NLFFF extrapolation is computationally expensive when solved with traditional iterative methods. This work introduces PIANO, a Physics-informed Attention-enhanced Fourier Neural Operator, which handles multimodal inputs by lifting 2D boundary data and scalar vectors, refines scalar features with Efficient Channel Attention and Dilated Convolution, and enforces physics via divergence-free and force-free losses within a two-phase training regime. On the ISEE NLFFF dataset, PIANO achieves state-of-the-art accuracy across magnetic-field components and heights while maintaining strong physics consistency, outperforming baselines such as FNO, GLFNO, UFNO, GeoFNO, GNOT, FNOMIO, and PINO. The approach promises faster, reliable NLFFF extrapolations suitable for real-time space-weather analysis and large-scale parametric studies.

Abstract

We propose Physics-informed Attention-enhanced Fourier Neural Operator (PIANO) to solve the Nonlinear Force-Free Field (NLFFF) problem in solar physics.
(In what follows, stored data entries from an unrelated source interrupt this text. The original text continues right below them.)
DFT results

| crystal | symmetry | system | theory | remark | result |
|---|---|---|---|---|---|
| ThNiAl | P-62m | (10-10) surface, 18.0 Å film | PBEsol | - | specific surface energy 1.69 J/m² |
| zinc telluride | No. 164 | neutral native zinc interstitial, cell size N_atoms = 36 | r2SCAN+D3(BJ) | - | net spin magnetic moment per cell 0.000 μB; largest on-site spin moment 0.000 μB |
| CdCu₄Ge₂Se₈Zn | No. 38 | - | PET-OMat-S (machine-learned potential) | - | bulk modulus 57 GPa |
| Al₄InPSb₄ | No. 82 | - | MACE-MPA-0+D3(BJ) (machine-learned potential) | - | lowest zone-centre optic mode frequency (negative when imaginary) 67.43 1/cm |
| SnSi5 | Cmc21 | - | r2SCAN+SOC | - | DOS within ~0.4 eV of EF 0.047 states/eV per atom |
| Ca₂La₂Ru | No. 123 | neutral vacancy on the calcium sublattice (12-fold site), 30-atom cell, chemical potentials of the pure elements | PBEsol | - | defect formation enthalpy ΔHf 1.04 eV |
| Pd₂SbSn₄ | No. 166 | copper substituting for palladium, sublattice concentration 1/8 | LDA | doubtful: it includes the strain energy of another functional's geometry | substitution energy E_sub 1.16 eV |
| Co₃CuS₈ | No. 148 | iridium substituting for cobalt, sublattice concentration 1/6 | PBEsol+DMFT | - | largest long-lived d-shell local moment in the paramagnetic state 0.696 μB; largest equal-time local magnetic moment of any d shell 1.483 μB |
| Mg₃Pt₂Zr | No. 26 | - | PBEsol | - | bulk modulus 99 GPa |
| GeSc₃Te₂ | No. 70 | (001)-oriented surface, 6.0-Å-thick slab | PET-OMAD-S (machine-learned potential) | - | specific surface energy 1.45 J/m² |
| gamma-indium monoselenide | - | manganese substituting for indium (site 2 of 2), sublattice concentration 1/14 | r2SCAN+D3(BJ) | doubtful: the moment doesn't fit the electron count, so bands are partly filled on this k-mesh | net spin magnetic moment per cell 4.25 μB; largest on-site spin moment 4.217 μB |
| VOF | P41212 | (001) surface, 12.1 Å film | r2SCAN | - | largest on-site spin moment 1.744 μB |
| C₃N₃P₂Ti₈ | No. 164 | - | r2SCAN+SOC | - | DOS within ~0.4 eV of EF 0.316 states/eV per atom |
| La₃Pt₂Si₄ | No. 12 | neutral vacancy on the platinum sublattice, 27-atom cell, chemical potentials of the pure elements | r2SCAN | - | defect formation enthalpy ΔHf 3.09 eV |
| Cu₆Pd₅Pt | No. 12 | silver substituting for copper (next to 6 Pd and 2 Pt), sublattice concentration 1/18 | PBEsol | - | DOS within ~0.4 eV of EF 1.175 states/eV per atom |
| AgCu5Zn4 | P4/mmm | (101) surface, 8.6 Å film | r2SCAN | - | specific surface energy 1.55 J/m² |
| Ga₄GeMg₂N₈Sn | No. 38 | - | PBEsol | doubtful | mh* (harmonic average over directions) 1.230 m_e |
| FeO₆Sn₂Zn | No. 146 | gallium substituting for iron, sublattice concentration 1/4 | PBEsol | - | DOS within ~0.4 eV of EF 0.293 states/eV per atom; spin polarisation in the vicinity of the Fermi level -87.94 %; net spin magnetic moment per cell 11.89 μB; largest on-site spin moment 3.443 μB |
| V3Ru3Ga2 | R3m | (11-20) surface, 6.3 Å film | HSE06 | doubtful: it includes the strain energy of another functional's geometry | specific surface energy 2.56 J/m² |
| Ti5C4O | R-3m | Cl substituting for C (site 1 of 2), 1 in 16 | r2SCAN+rVV10 | - | substitution energy E_sub 1.17 eV |
| tetragonal yttrium niobate | - | - | HSE06+BSE | - | lowest direct exciton binding energy 0.951 eV; E_opt (first bright exciton) 4.892 eV; onset of the high-absorption region (α ≥ 10/μm) 5.127 eV; reflectance at 589 nm 14.11 %; refractive index at 589 nm 2.203 |
| Cd₂K₂O₄Sr | No. 12 | - | HSE06 | - | atomic volume 18.9 Å³/atom |
| BiCuSe₃Sr | No. 11 | - | BEEF-vdW | - | calculated bandgap energy 0.74 eV |
| NiPt₇Sn₈ | No. 164 | - | HSE06 | doubtful | DOS within ~0.4 eV of EF 0.270 states/eV per atom |
| PPd₅Sn | No. 123 | germanium substituting for tin, sublattice concentration 1/4 | r2SCAN+SOC | - | substitution energy E_sub 0.69 eV |
| Sc5Se4S | Immm | - | HSE12s | - | DOS within ~0.2 eV of EF 0.493 states/eV per atom |
| Al₄Ca₂Pd₃Pt | No. 115 | neutral platinum-on-palladium antisite (5-fold site), cell size N_atoms = 30 | HSE06 | - | DOS within ~0.4 eV of EF 0.383 states/eV per atom |
| MoO₆V₃ | No. 146 | chlorine substituting for oxygen (site 2 of 2), sublattice concentration 1/24 | r2SCAN | doubtful | lattice constant a 5.031 Å; unit-cell parameter c 14.44 Å; average nearest-neighbor distance at the 4-coordinate dopant site 2.306 Å; ΔV_atom/V_atom 2.907 % |
| Ga₃Pt₄SiSr₂ | No. 21 | zinc substituting for gallium (4-fold site), sublattice concentration 1/9 | MACE-MPA-0 (machine-learned potential) | doubtful: it relaxed to a cell whose proportions differ from the given one's by over 8% | substitution energy E_sub 0.27 eV |
| AlNi₄ | No. 12 | tin substituting for aluminum, sublattice concentration 1/6 | PBEsol | - | DOS within ~0.4 eV of EF 1.311 states/eV per atom |
| MnPd₇ | No. 225 | neutral hydrogen in an interstitial position, cell size N_atoms = 32 | PBEsol | not the ground state | maximum host-atom displacement 0.054 Å |
| BiO₃Sr | No. 148 | (11-20)-oriented surface, 12.2-Å-thick slab | HSE06 | - | calculated smallest direct gap 2.659 eV |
First-principles data

ordered Hf0.5Zr0.5O2 in Pc, #7, point defect W_{Hf}, N↑ − N↓ equivalent to 1 μB at q = -5 and 0 μB at q = -6
functional: HISS
remark: one charge is never the lowest (negative U); the same atoms are lower as another defect; an unsure charge correction; the host itself traps this carrier about as well; this method missed its lab check
E(5-/6-) - E_VBM: 6.36 eV
E_CBM - E(5-/6-): 0.14 eV

α-quartz silicon dioxide in P3221, #154, As_{Si}–H_{i}, N↑ − N↓ equivalent to 0 μB at q = 0 and 1 μB at q = -1
functional: HSE
remark: it has rearranged away from the named sites; one charge is never the lowest (negative U)
E(0/-) - E_VBM: 7.14 eV
E_CBM - E(0/-): 0.68 eV

B on Sn's site in free-standing monolayer 1T-SnS2
functional: rev-vdW-DF2
remark: the same atoms are lower as another defect; such values missed their lab check
E(2+/+) - E_VBM: -0.35 eV
E_CBM - E(2+/+): 1.83 eV
(+2/+1) transition level referenced to vacuum: -7.29 eV

silicon, point defect Zn_{i}, minimum-energy configuration at every charge state
functional: r²SCAN
E(2+/+) - E_VBM: 0.00 eV
pressure dependence of the (+2/+1) level above EV, d(ET − EV)/dP: -2 meV/GPa
pressure coefficient of the energy separation from the (+2/+1) level up to the CBM: -15 meV/GPa

magnesia, point defect Zn_{i}
functional: G0W0@r2SCAN + r2SCAN relaxation energies
remark: a lower state may be missing; the host's gap may be too narrow; not converged with the cell's size; not checked against measurements
E(2+/+) - E_VBM: 5.96 eV
E(+/0) - E_VBM: 6.21 eV

Si interstitial within a freestanding 2H-WS2 monolayer
functional: r2SCAN+rVV10
remark: the same atoms are lower as another defect; such values missed their lab check
E(+/0) - E_VBM: 0.28 eV
E_CBM - E(+/0): 1.69 eV
(+1/0) transition level referenced to vacuum: -5.67 eV
E(0/-) - E_VBM: 2.03 eV
E_CBM - E(0/-): -0.05 eV
(0/-1) transition level referenced to vacuum: -3.93 eV

α-aluminum oxide, point defect As_{Al}
functional: HSE
remark: the host's gap may be too narrow
E(2-/4-) - E_VBM: 7.45 eV
E_CBM - E(2-/4-): 0.66 eV

ordered InAs0.25P0.75 in P-43m, #215, point defect Ru_{i}, atomically ordered alloy
functional: DD-RSH-CAM
remark: a lower state may be missing; less sure for a partly filled d or f shell; a charge may not be stable; this method missed its lab check
E(2+/+) - E_VBM: 0.22 eV
E_CBM - E(2+/+): 0.95 eV

corundum-type gallium(III) oxide, point defect Fe_{Ga}
functional: r2SCAN with HSE06 band edges
remark: less sure for a partly filled d or f shell; a charge may not be stable; the host's gap may be too narrow; this method missed its lab check
E(2+/+) - E_VBM: 1.49 eV
E_CBM - E(2+/+): 3.15 eV
E(+/0) - E_VBM: 1.60 eV
E_CBM - E(+/0): 3.04 eV

Mg substitutional at the Ga site of freestanding single-layer GaSe
functional: r2SCAN+rVV10
remark: such values missed their lab check
E(+/0) - E_VBM: 0.10 eV
E_CBM - E(+/0): 2.49 eV
(+1/0) transition level referenced to vacuum: -5.98 eV
E(0/-) - E_VBM: 0.92 eV
E_CBM - E(0/-): 1.67 eV
(0/-1) transition level referenced to vacuum: -5.16 eV

interstitial Hf inside the layer in free-standing monolayer 1T-HfS2
functional: HSE
remark: the same atoms are lower as another defect; such values missed their lab check
E(+/0) - E_VBM: 1.84 eV
E_CBM - E(+/0): 0.35 eV
(+1/0) transition level referenced to vacuum: -5.22 eV

C-type yttria, point defect Ga_{Y}, at the 8a Wyckoff position with 6 O nearest neighbours, average distance 2.28 Å
functional: DD-RSH-CAM
remark: the host's gap may be too wide
E(4+/3+) - E_VBM: 0.94 eV
E_CBM - E(4+/3+): 6.14 eV
E(0/2-) - E_VBM: 5.75 eV
E_CBM - E(0/2-): 1.34 eV

aluminum nitride, point defect Sr_{Al}, minimum-energy configuration at every charge state
functional: r²SCAN
remark: not checked against measurements
E(0/-) - E_VBM: 0.87 eV
pressure dependence of the (0/-1) level above EV, d(ET − EV)/dP: 4 meV/GPa
pressure coefficient of the energy separation from the (0/-1) level up to the CBM: 38 meV/GPa

rhombohedral YOF in R-3m, H on F's site
functional: DD-RSH-CAM
remark: a charge may not be stable; the carriers may be the host's own; the host's gap may be too wide
E(0/-) - E_VBM: 7.45 eV
E_CBM - E(0/-): 1.07 eV
E(-/2-) - E_VBM: 7.61 eV
E_CBM - E(-/2-): 0.91 eV

sinoite (disilicon dinitride oxide), point defect Li_{Si}
functional: r2SCAN with HSE06 band edges
remark: a charge may not be stable; the host's gap may be too narrow; the carriers probably lie mostly on the host's atoms
E(0/-) - E_VBM: 1.71 eV
E_CBM - E(0/-): 4.90 eV

monoclinic HfO2 in P21/c, interstitial Cu, net spin 1 μB at charge +2 and 0 μB at charge +1
functional: HSE
E(2+/+) - E_VBM: 2.44 eV
E_CBM - E(2+/+): 3.28 eV

rhombohedral perovskite LAO, point defect Ti_{i}
functional: DD-RSH-CAM
remark: a lower state may be missing; the guest may have taken a host atom's site; less sure for a partly filled d or f shell; r2SCAN misplaces the host's 4f levels; the host's gap may be too wide; this method missed its lab check
E(4+/2+) - E_VBM: 3.88 eV
E_CBM - E(4+/2+): 2.50 eV

single O vacancy in a freestanding BiOCl monolayer
functional: r2SCAN+rVV10 with spin–orbit coupling
remark: one charge is never the lowest in HSE06 (negative U); such values missed their lab check
E(0/-) - E_VBM: 2.87 eV
E_CBM - E(0/-): -0.02 eV
(0/-1) transition level referenced to vacuum: -4.87 eV
E(-/2-) - E_VBM: 2.87 eV
E_CBM - E(-/2-): -0.02 eV
(-1/-2) transition level referenced to vacuum: -4.87 eV

In3AlAs4 in P-43m, O on As's site, an ordered alloy
functional: DD-RSH-CAM
remark: spin-orbit coupling matters here, and is left out; this method missed its lab check
E(+/-) - E_VBM: 0.77 eV
E_CBM - E(+/-): 0.39 eV

beta-silicon nitride, point defect Sn_{Si}
functional: HSE
remark: the host's gap may be too narrow
E(0/2-) - E_VBM: 4.27 eV
E_CBM - E(0/2-): 1.49 eV

β-molybdenum disilicide, point defect P_{i}
functional: HSE06 + a hydrogenic model with r2SCAN's band mass
remark: an unsure finite-size correction; a lower state may be missing; this method missed its lab check
E(0/-) - E_VBM: 0.00 eV
E_CBM - E(0/-): 0.54 eV

an extra Bi atom in amorphous Al2O3, mean over cells' lowest sites
functional: PBEsol on r2SCAN geometries
remark: not checked against measurements; a learned potential made the glass
E(3+/+) - E_VBM: 1.64 eV
E(+/-) - E_VBM: 2.70 eV

interstitial K in a-C:H (36 at.% H), lowest-energy site per supercell, averaged over supercells
functional: HSE06 on r2SCAN geometries
remark: not checked against measurements; the glass is a bond-switching model; charge or spin leaves the guest in some cells
E(+/0) - E_VBM: 2.20 eV

beta-silicon carbide, point defect Ge_{C}
functional: HSE
E(+/0) - E_VBM: 0.43 eV
E_CBM - E(+/0): 1.79 eV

Unlike conventional approaches that rely on iterative numerical methods, our proposed PIANO directly learns the 3D magnetic field structure from 2D boundary conditions. Specifically, PIANO integrates Efficient Channel Attention (ECA) mechanisms with Dilated Convolutions (DC), which enhances the model's ability to capture multimodal input by prioritizing critical channels relevant to the magnetic field's variations. Furthermore, we apply physics-informed loss by enforcing the force-free and divergence-free conditions in the training process so that our prediction is consistent with underlying physics with high accuracy. Experimental results on the ISEE NLFFF dataset show that our PIANO not only outperforms state-of-the-art neural operators in terms of accuracy but also shows strong consistency with the physical characteristics of NLFFF data across magnetic fields reconstructed from various solar active regions. The GitHub of this project is available https://github.com/Autumnstar-cjh/PIANO

Figures (8)

• Figure 1: Overall pipeline of NLFFF. (a) NASA SDO mission; (b) Observed photospheric magnetogram; (c) the boundary conditions $\mathbf{B}^{\text{obs}}$ from an active region in magnetogram for NLFFF to obtain $\mathbf{B}$ extrapolated along the height.
• Figure 2: Architecture of PIANO. The input consists of observed magnetic field $\mathbf{B}^{\text{obs}}$ and scalar parameters. $\mathbf{B}^{\text{obs}}$ is processed through the lifting layer $P_1$ to get feature $v_0$. Scalar parameters are processed by the lifting layer $P_2$ and an ECA with DC block to get the feature $u_0$. The aggregated features $z_0$ are passed through a series of Fourier layers. The projection layer $Q$ maps the $z_{n+1}$ to magnetic fields $\mathbf{B}_x, \mathbf{B}_y, \mathbf{B}_z$. The model includes $\mathcal{L}_{\text{div}}$ and $\mathcal{L}_{\text{ff}}$, ensuring physics consistency in the magnetic fields.
• Figure 3: Active regions type distribution of the dataset. The top subfigure illustrates the counts of different types in the training set, which has 143 samples from 2010 to 2014. The bottom subfigure shows the distribution of types in the test set, which has 27 samples from 2015 to 2016. The majority of the data belongs to the $\beta$ and $\beta\gamma$ types, with smaller counts for others.
• Figure 4: Comparison of the visualization and error maps of $\mathbf{B}_x$, $\mathbf{B}_y$ and $\mathbf{B}_z$ across different neural operator models. Subfigures (a), (c), and (e) depict the visualizations of $\mathbf{B}_x$, $\mathbf{B}_y$ and $\mathbf{B}_z$, respectively, at different heights (2 Mm, 4 Mm, 8 Mm, 12 Mm, 16 Mm) for the ground truth (GT) and other neural operator models. Subfigures (b), (d), and (f) show the corresponding error maps, highlighting the prediction errors for each model compared to the ground truth.
• Figure 5: Variation of divergence-free loss and force-free loss with height for different types of solar active regions. Subfigures (a), (c), (e) and (g) show the divergence-free loss as a function of height for $\beta$, $\beta\delta$, $\beta\gamma$, and $\beta\gamma\delta$, respectively. Subfigures (b), (d), (f) and (h) depict the corresponding force-free loss for the same types. Both losses decrease with height across all configurations, with higher losses observed at lower heights, indicating greater complexity in the magnetic field structures at lower heights.